**Work instructions**
Filter the listing below down to the lines with the word "measured" and copy those.

§ §

Calculated properties

When Y2GeSi2 (Immm) is calculated with r²SCAN, the mean atoms-in-molecules (AIM) charge on Y is 1.60 e, the mean atoms-in-molecules (AIM) charge on Ge is -0.75 e and the mean atoms-in-molecules (AIM) charge on Si is -1.23 e. We ran r²SCAN on ScPtGaSi (Cmc21, No. 36) and found that its mean atoms-in-molecules (AIM) charge on Sc is 1.58 e, its mean atoms-in-molecules (AIM) charge on Pt is -1.78 e, its mean atoms-in-molecules (AIM) charge on Ga is 0.08 e and its mean atoms-in-molecules (AIM) charge on Si is 0.12 e. We ran r²SCAN on Tl2YNpO8 (Cmmm, No. 65) and found that its mean atoms-in-molecules (AIM) charge on Tl is 1.68 e, its mean atoms-in-molecules (AIM) charge on Y is 2.27 e, its mean atoms-in-molecules (AIM) charge on Np is 2.94 e and its mean atoms-in-molecules (AIM) charge on O is -1.07 e. We ran r²SCAN on La2YPt4Ga3 (P-4m2, No. 115) and found that its mean atoms-in-molecules (AIM) charge on La is 1.64 e, its mean atoms-in-molecules (AIM) charge on Y is 1.61 e, its mean atoms-in-molecules (AIM) charge on Pt is -1.38 e and its mean atoms-in-molecules (AIM) charge on Ga is 0.22 e. When RaHf(BO3)2 (R-3c, No. 167) is calculated with r²SCAN, the mean atoms-in-molecules (AIM) charge on Ra is 1.72 e, the mean atoms-in-molecules (AIM) charge on Hf is 2.80 e, the mean atoms-in-molecules (AIM) charge on B is 2.42 e and the mean atoms-in-molecules (AIM) charge on O is -1.56 e. When Y3Ru2Rh (P4/mmm, No. 123) is calculated with r²SCAN, the mean atoms-in-molecules (AIM) charge on Y is 1.54 e, the mean atoms-in-molecules (AIM) charge on Ru is -1.55 e and the mean atoms-in-molecules (AIM) charge on Rh is -1.50 e. We ran r²SCAN on La2Bi2O7 (P21, No. 4) and found that its mean atoms-in-molecules (AIM) charge on La is 2.19 e, its mean atoms-in-molecules (AIM) charge on Bi is 2.22 e and its mean atoms-in-molecules (AIM) charge on O is -1.26 e. We ran r²SCAN on Zr3NbV8 (R3m, No. 160) and found that its mean atoms-in-molecules (AIM) charge on Zr is 1.03 e, its mean atoms-in-molecules (AIM) charge on Nb is 0.15 e and its mean atoms-in-molecules (AIM) charge on V is -0.41 e. We ran r2SCAN+rVV10 on Mg3Si4O10(O2) (Cc, No. 9) and found that its mean atoms-in-molecules (AIM) charge on Mg is 1.76 e, its mean atoms-in-molecules (AIM) charge on Si is 3.35 e and its mean atoms-in-molecules (AIM) charge on O is -1.56 e. When Ra3MnPaS6 (R-3c, No. 167) is calculated with r2SCAN+rVV10, the mean atoms-in-molecules (AIM) charge on Ra is 1.52 e, the mean atoms-in-molecules (AIM) charge on Mn is 1.24 e, the mean atoms-in-molecules (AIM) charge on Pa is 2.15 e and the mean atoms-in-molecules (AIM) charge on S is -1.32 e. We ran r²SCAN on Pr3WO6(BO3) (P63, No. 173) and found that its mean atoms-in-molecules (AIM) charge on Pr is 2.30 e, its mean atoms-in-molecules (AIM) charge on W is 3.10 e, its mean atoms-in-molecules (AIM) charge on B is 2.39 e and its mean atoms-in-molecules (AIM) charge on O is -1.38 e. When Ga3PSe3 (Pmn21) is calculated with r²SCAN, the mean atoms-in-molecules (AIM) charge on Ga is 1.02 e, the mean atoms-in-molecules (AIM) charge on P is -0.90 e and the mean atoms-in-molecules (AIM) charge on Se is -0.72 e. We ran r²SCAN on Fe3NiAs8 (P2/m, No. 10) and found that its mean atoms-in-molecules (AIM) charge on Fe is 0.35 e, its mean atoms-in-molecules (AIM) charge on Ni is 0.13 e and its mean atoms-in-molecules (AIM) charge on As is -0.15 e. When BaCa3 (Pmmm) is calculated with r²SCAN, the mean atoms-in-molecules (AIM) charge on Ba is 0.56 e and the mean atoms-in-molecules (AIM) charge on Ca is -0.19 e. We ran r²SCAN on V5Cr5Ge6 (Cm, No. 8) and found that its mean atoms-in-molecules (AIM) charge on V is 0.76 e, its mean atoms-in-molecules (AIM) charge on Cr is 0.57 e and its mean atoms-in-molecules (AIM) charge on Ge is -1.11 e. When RbPH2Cl8 (P-1, No. 2) is calculated with r2SCAN+rVV10, the mean atoms-in-molecules (AIM) charge on Rb is 0.89 e, the mean atoms-in-molecules (AIM) charge on P is 2.11 e, the mean atoms-in-molecules (AIM) charge on H is 0.37 e and the mean atoms-in-molecules (AIM) charge on Cl is -0.47 e. We ran r²SCAN on YPt4Ga2Al (R-3m) and found that its mean atoms-in-molecules (AIM) charge on Y is 1.87 e, its mean atoms-in-molecules (AIM) charge on Pt is -1.37 e, its mean atoms-in-molecules (AIM) charge on Ga is 0.70 e and its mean atoms-in-molecules (AIM) charge on Al is 2.23 e. When TaRu2Pd (P4/mmm, No. 123) is calculated with r²SCAN, the mean atoms-in-molecules (AIM) charge on Ta is 1.48 e, the mean atoms-in-molecules (AIM) charge on Ru is -0.42 e and the mean atoms-in-molecules (AIM) charge on Pd is -0.65 e. We ran r²SCAN on SrHg4F12 (Im-3, No. 204) and found that its mean atoms-in-molecules (AIM) charge on Sr is 1.76 e, its mean atoms-in-molecules (AIM) charge on Hg is 1.51 e and its mean atoms-in-molecules (AIM) charge on F is -0.65 e. When C16H17ClO (P-1, No. 2) is calculated with r2SCAN+rVV10, the mean atoms-in-molecules (AIM) charge on C is 0.06 e, the mean atoms-in-molecules (AIM) charge on H is 0.03 e, the mean atoms-in-molecules (AIM) charge on O is -1.21 e and the mean atoms-in-molecules (AIM) charge on Cl is -0.26 e. When LaAu2Zn5 (Immm, No. 71) is calculated with r²SCAN, the mean atoms-in-molecules (AIM) charge on La is 1.62 e, the mean atoms-in-molecules (AIM) charge on Au is -1.13 e and the mean atoms-in-molecules (AIM) charge on Zn is 0.13 e. We ran r²SCAN on LaMg5Ag2 (Immm, No. 71) and found that its mean atoms-in-molecules (AIM) charge on La is 1.40 e, its mean atoms-in-molecules (AIM) charge on Mg is 1.01 e and its mean atoms-in-molecules (AIM) charge on Ag is -3.24 e. When Ce5ON4 (Immm, No. 71) is calculated with r²SCAN, the mean atoms-in-molecules (AIM) charge on Ce is 1.71 e, the mean atoms-in-molecules (AIM) charge on O is -1.43 e and the mean atoms-in-molecules (AIM) charge on N is -1.78 e. When Y2Ni3PdGe4 (P-4m2, No. 115) is calculated with r²SCAN, the mean atoms-in-molecules (AIM) charge on Y is 1.75 e, the mean atoms-in-molecules (AIM) charge on Ni is -0.50 e, the mean atoms-in-molecules (AIM) charge on Pd is -0.74 e and the mean atoms-in-molecules (AIM) charge on Ge is -0.31 e. We ran r²SCAN on Sc3HfTi2N6 (C2/m) and found that its mean atoms-in-molecules (AIM) charge on Sc is 1.79 e, its mean atoms-in-molecules (AIM) charge on Hf is 2.23 e, its mean atoms-in-molecules (AIM) charge on Ti is 1.87 e and its mean atoms-in-molecules (AIM) charge on N is -1.89 e. We ran r²SCAN on CoPd4Zn5 (P4/mmm, No. 123) and found that its mean atoms-in-molecules (AIM) charge on Co is -0.07 e, its mean atoms-in-molecules (AIM) charge on Pd is -0.48 e and its mean atoms-in-molecules (AIM) charge on Zn is 0.40 e. We ran r2SCAN+rVV10 on BiSb (R3m, No. 160) and found that its mean atoms-in-molecules (AIM) charge on Bi is 0.24 e and its mean atoms-in-molecules (AIM) charge on Sb is -0.24 e. We ran r²SCAN on Rb2W2O3(O2)4·3H2O (P-1) and found that its mean atoms-in-molecules (AIM) charge on Rb is 0.91 e, its mean atoms-in-molecules (AIM) charge on W is 3.02 e, its mean atoms-in-molecules (AIM) charge on O is -0.83 e and its mean atoms-in-molecules (AIM) charge on H is 0.63 e. We ran r²SCAN on MgNiGa (Imma, No. 74) and found that its mean atoms-in-molecules (AIM) charge on Mg is 1.58 e, its mean atoms-in-molecules (AIM) charge on Ni is -0.96 e and its mean atoms-in-molecules (AIM) charge on Ga is -0.62 e. When Zr2Cu2Zn15 (R-3m, No. 166) is calculated with r²SCAN, the mean atoms-in-molecules (AIM) charge on Zr is 1.48 e, the mean atoms-in-molecules (AIM) charge on Cu is -0.26 e and the mean atoms-in-molecules (AIM) charge on Zn is -0.16 e. We ran r²SCAN on Ca2(BO3)Cl (P21/c, No. 14) and found that its mean atoms-in-molecules (AIM) charge on Ca is 1.62 e, its mean atoms-in-molecules (AIM) charge on B is 2.40 e, its mean atoms-in-molecules (AIM) charge on O is -1.60 e and its mean atoms-in-molecules (AIM) charge on Cl is -0.83 e. When NaLiPbSe2 (C2/m, No. 12) is calculated with r2SCAN+rVV10, the mean atoms-in-molecules (AIM) charge on Na is 0.85 e, the mean atoms-in-molecules (AIM) charge on Li is 0.87 e, the mean atoms-in-molecules (AIM) charge on Pb is 0.87 e and the mean atoms-in-molecules (AIM) charge on Se is -1.29 e.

DFT results

NH2/NH3-terminated AlN(0001), with NH2 on 3/4 and NH3 on 1/4 of the topmost Al atoms, reaction N-H* + Si(nPr)(OMe)3 → N-Si(nPr)(OMe)2* + MeOH (Si(nPr)(OMe)3 = trimethoxy(propyl)silane), 1.00 nm² periodic slab, gas held at 10 Pa
functional: transition-state theory on rev-vdW-DF2//r2SCAN+rVV10
remark: this method missed its lab check on sticking probabilities; a higher saddle may lie on the way; the polar slab has an unscreened field
Arrhenius activation energy for reaction from the adsorbed state (250 °C): 1.62 eV
log10(k/s⁻¹) from the adsorbed state at 250 °C: -6.0
log10 of the rate constant of the reverse reaction in s⁻¹ at 250 °C: 7.0
log10 of the reactive sticking coefficient at 250 °C: -18.3

methyl-functionalized amorphous SiO2 (model of SiOCH) with 2.8 Si-CH3/nm² and 1.4 OH/nm², reaction O-H* + SiMe3Cl → O-SiMe3* + HCl (SiMe3Cl = chlorotrimethylsilane), 1.45 nm² periodic slab, gas held at 10 Pa
functional: transition-state theory on ωB97M-V//r2SCAN+rVV10
remark: r2SCAN+rVV10 missed its lab check on sticking probabilities; one patch of a glass that a learned potential made; the slab may have a lower form
Arrhenius activation energy for reaction from the adsorbed state (250 °C): 1.37 eV
log10(k/s⁻¹) from the adsorbed state at 250 °C: -1.6
log10 of the rate constant of the reverse reaction in s⁻¹ at 250 °C: -2.7
log10 of the reactive sticking coefficient at 250 °C: -12.7

bare ruthenium(0001), reaction [C5H6O2]H* + Hf(MeCp)2Me(OMe) → [C5H6O2]Hf(MeCp)2(OMe)* + CH4 (Hf(MeCp)2Me(OMe) = methoxo(methyl)bis(methylcyclopentadienyl)hafnium) at a full inhibitor layer of acetylacetone (enol) (bound by Hacac → C5H7O2* + ½ H2; 2.5 per nm²), 1.57 nm² periodic slab, gas held at 10 Pa
functional: transition-state theory on optB88-vdW//r2SCAN+rVV10
remark: not checked against measurements; with estimated vibrations
Arrhenius activation energy for reaction from the adsorbed state (250 °C): 1.08 eV
log10(k/s⁻¹) from the adsorbed state at 250 °C: 0.1
log10 of the rate constant of the reverse reaction in s⁻¹ at 250 °C: -6.5
Ea for desorption of the gaseous product (Arrhenius, 250 °C): 0.49 eV
log10 of the desorption rate constant of the gaseous product in s⁻¹ at 250 °C: 10.6
log10 of the reactive sticking coefficient at 250 °C: -8.2

bare TiN(100) surface, reaction IMe → C5H7N2* + H* (by C-H scission, on the surface's metal atoms; IMe = 1,3-dimethylimidazol-2-ylidene), 1.16 nm² periodic slab, gas held at 10 Pa
functional: transition-state theory on optB88-vdW//r2SCAN+rVV10
remark: r2SCAN+rVV10 missed its lab check on sticking probabilities
Arrhenius activation energy for reaction from the adsorbed state (250 °C): 1.33 eV
log10(k/s⁻¹) from the adsorbed state at 250 °C: -0.2
log10 of the rate constant of the reverse reaction in s⁻¹ at 250 °C: 1.1
log10 of the reactive sticking coefficient at 250 °C: -4.3

bare W(110), reaction HfCp(NMe2)3 → C11H22HfN3* + H* (by C-H scission; HfCp(NMe2)3 = (cyclopentadienyl)tris(dimethylamido)hafnium) at a full inhibitor layer of methanethiol (bound by MeSH → CH3S* + ½ H2; 8.1 per nm²), less one molecule per cell,, 1.48 nm² cell, gas at 10 Pa
functional: transition-state theory on rev-vdW-DF2//r2SCAN+rVV10
remark: not checked against measurements; an unconfirmed saddle; its electronic state is in doubt; the reference layer relaxed to a lower form; with estimated vibrations
Arrhenius activation energy for reaction from the adsorbed state (250 °C): 2.21 eV
log10(k/s⁻¹) from the adsorbed state at 250 °C: -13.1

amorphous Si3N4, surface groups: 4.3 NH2/nm² + 4.3 NH/nm², reaction Ru(dmbd)(CO)3 → Ru(dmbd)(CO)2* + CO (Ru(dmbd)(CO)3 = tricarbonyl(2,3-dimethylbutadiene)ruthenium) at a full inhibitor layer of butanal (bound by butanal → C4H8O*; 0.9 per nm²), 1.16 nm² periodic slab, gas held at 10 Pa
functional: transition-state theory on optB88-vdW//r2SCAN+rVV10
remark: not checked against measurements; from a constrained structure, not a true saddle; its edge-sharing tetrahedra may be unusually reactive; one patch of a glass that a learned potential made; the constraint may raise the top; the slab has a lower form; the true top may be higher; with estimated vibrations
Arrhenius activation energy for reaction from the adsorbed state (250 °C): 1.85 eV
log10(k/s⁻¹) from the adsorbed state at 250 °C: -3.7
log10 of the reactive sticking coefficient at 250 °C: -14.2

amorphous HfO2 surface bearing 6.7 OH groups per nm², reaction O-H* + HfCp2Me2 → O-Hf(C5H5)2Me* + CH4 (HfCp2Me2 = bis(cyclopentadienyl)dimethylhafnium) at a full inhibitor layer of trimethoxy(propyl)silane (bound by Si(nPr)(OMe)3 + H* → SiC5H13O2* + CH4O; 2.5 per nm²), 1.19 nm² periodic slab, gas held at 10 Pa
functional: transition-state theory on r2SCAN+rVV10
remark: not checked against measurements; from a constrained structure, not a true saddle; one patch of a glass that a learned potential made; with estimated vibrations
Arrhenius activation energy for reaction from the adsorbed state (250 °C): 3.62 eV
log10 of the pre-exponential factor for the reaction from the adsorbed state in s⁻¹ at 250 °C: 11.3
log10(k/s⁻¹) from the adsorbed state at 250 °C: -23.6
log10 of the reactive sticking coefficient at 250 °C: -36.1

bare copper(111), reaction EtOH → OEt* + H* (by O-H scission; EtOH = ethanol), 0.88 nm² periodic slab, gas held at 10 Pa
functional: transition-state theory on r2SCAN+rVV10
remark: this method missed its lab check on sticking probabilities
Arrhenius activation energy for reaction from the adsorbed state (250 °C): 0.94 eV
log10 of the pre-exponential factor for the reaction from the adsorbed state in s⁻¹ at 250 °C: 12.9
log10(k/s⁻¹) from the adsorbed state at 250 °C: 3.8
log10 of the rate constant of the reverse reaction in s⁻¹ at 250 °C: 1.0
log10 of the reactive sticking coefficient at 250 °C: -6.8

amorphous Ta2O5 surface bearing 4.7 OH groups per nm², reaction O-H* + HfI4 → O-HfI3* + HI, 1.27 nm² periodic slab, gas held at 10 Pa
functional: transition-state theory on r2SCAN+rVV10
remark: this method missed its lab check on sticking probabilities; includes a surface proton's move; one patch of a glass that a learned potential made; the slab has a lower form
Arrhenius activation energy for reaction from the adsorbed state (250 °C): 0.73 eV
log10 of the pre-exponential factor for the reaction from the adsorbed state in s⁻¹ at 250 °C: 11.5
log10(k/s⁻¹) from the adsorbed state at 250 °C: 4.5

bare molybdenum(110), reaction MoCl5 → MoCl4* + Cl* at a full inhibitor layer of pentanenitrile (bound by BuCN → C5H8N* + ½ H2; 2.6 per nm²), less one molecule per cell,, 1.54 nm² periodic slab, gas held at 10 Pa
functional: transition-state theory on optB88-vdW//r2SCAN+rVV10
remark: not checked against measurements; with estimated vibrations
Arrhenius activation energy for reaction from the adsorbed state (400 °C): 0.23 eV
log10(k/s⁻¹) from the adsorbed state at 400 °C: 11.5
log10 of the rate constant of the reverse reaction in s⁻¹ at 400 °C: 10.5
log10 of the forward rate per site in s⁻¹ at 400 °C, ignoring the reverse reaction: 4.1

amorphous Al2O3 with 7.2 OH per nm², reaction C3H9OSi* + H2 → C3H10OSi + H* at a full inhibitor layer of (dimethylamino)trimethylsilane (bound by SiMe3(NMe2) + H* → SiC3H9* + C2H7N; 2.7 per nm²), 1.11 nm² cell, gas at 10 Pa
functional: transition-state theory on HSE06-D3(BJ)//r2SCAN+rVV10
remark: r2SCAN+rVV10 missed its lab check on layers' densities and losses; one patch of a glass that a learned potential made; the slab has a lower form
Arrhenius activation energy for reaction from the adsorbed state (250 °C): 1.98 eV
log10(k/s⁻¹) from the adsorbed state at 250 °C: -8.8
log10 of the rate constant of the reverse reaction in s⁻¹ at 250 °C: 10.4
log10 of the reactive sticking coefficient at 250 °C: -21.0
First-principles data

[DFT-PBEsol] ordered Ge0.4Si0.6 [No. 8], point defect In_Si (site 3 of 6), site fraction 1/18: lattice constant a = 13.07 Å, lattice constant b = 3.928 Å, lattice constant c = 9.632 Å, mean distance from the doped site to its 4 nearest neighbours = 2.543 Å, change in volume per atom = 1.829 %
[DFT-PBEsol] Ni3Sn [Pmmn]: volume = 12.4 Å³ per atom [measured: Ni3Sn (Fm-3m): volume 13.37 Å³/atom (diffraction)]
[DFT-PBEsol] diruthenium phosphide [No. 225]: density of states within about 0.4 eV of the Fermi level = 1.121 states/eV per atom
[LAK] PdSeS [P21/c] (remark: doubtful: so small a gap may close between the k-points): calculated band gap = 0.04 eV [measured: PdSeS (PdS2 type): band gap 0.65 eV]
[PW91] ordered In0.5Ga0.5P [No. 156], point defect V_P^0 (site 1 of 6), 36-site supercell, all Δμ = 0 relative to the elemental phases (remark: doubtful: it includes the strain energy of another functional's geometry): formation energy = 2.22 eV
[MACE-MPA-0 (machine-learned potential)] cesium palladium selenide (Cs2Pd3Se4) [No. 69]: volume = 30.2 Å³ per atom
[DFT-PBEsol] Al3As2Sb (1 0 0) [No. 44], film 4.1 angstroms in thickness: surface energy = 0.60 J/m²
[DFT-PBE] Pd6BiSb3Se4 [Cm]: volume = 21.7 Å³ per atom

Calculated properties

PET-OMAD-S (machine-learned potential) run on NbPbS₂ (#194) finished: formation energy = -1.0 eV/atom
r²SCAN run on ordered InP₀.₃₇₅As₀.₆₂₅ (#38), Amm2 ordering, 42% unlike pairs finished: formation energy = -0.4 eV/atom
GGA-PBE run on Si₃Sb₄ (#176) finished: formation energy = 0.4 eV/atom
PET-MAD-S 1.6 (machine-learned potential) run on SbGaSe₂Te (#160) (remark: doubtful: it includes the strain energy of another functional's geometry) finished: formation energy = -0.3 eV/atom
r²SCAN+D3(BJ) run on Bi₂SeTe₂ (#8) finished: formation energy = -0.2 eV/atom [experiment: Bi2SeTe2 (R-3m): formation enthalpy -112 kJ/mol]
PET-OMat-S (machine-learned potential) run on Al8As7Sb (Pm) finished: formation energy = -0.4 eV/atom
PBE+U run on Sr₂Fe₂F₉ (#4) finished: formation energy = -3.4 eV/atom
PBE+U run on Sr4MoMn3O12 (P4/mmm) finished: formation energy = -2.6 eV/atom
GGA-PBEsol run on ordered Ta₀.₅Nb₀.₅N (#44) finished: formation energy = -1.3 eV/atom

§ §

**Answer space**
[DFT-PBEsol] Ni3Sn [Pmmn]: volume = 12.4 Å³ per atom [measured: Ni3Sn (Fm-3m): volume 13.37 Å³/atom (diffraction)]
[LAK] PdSeS [P21/c] (remark: doubtful: so small a gap may close between the k-points): calculated band gap = 0.04 eV [measured: PdSeS (PdS2 type): band gap 0.65 eV]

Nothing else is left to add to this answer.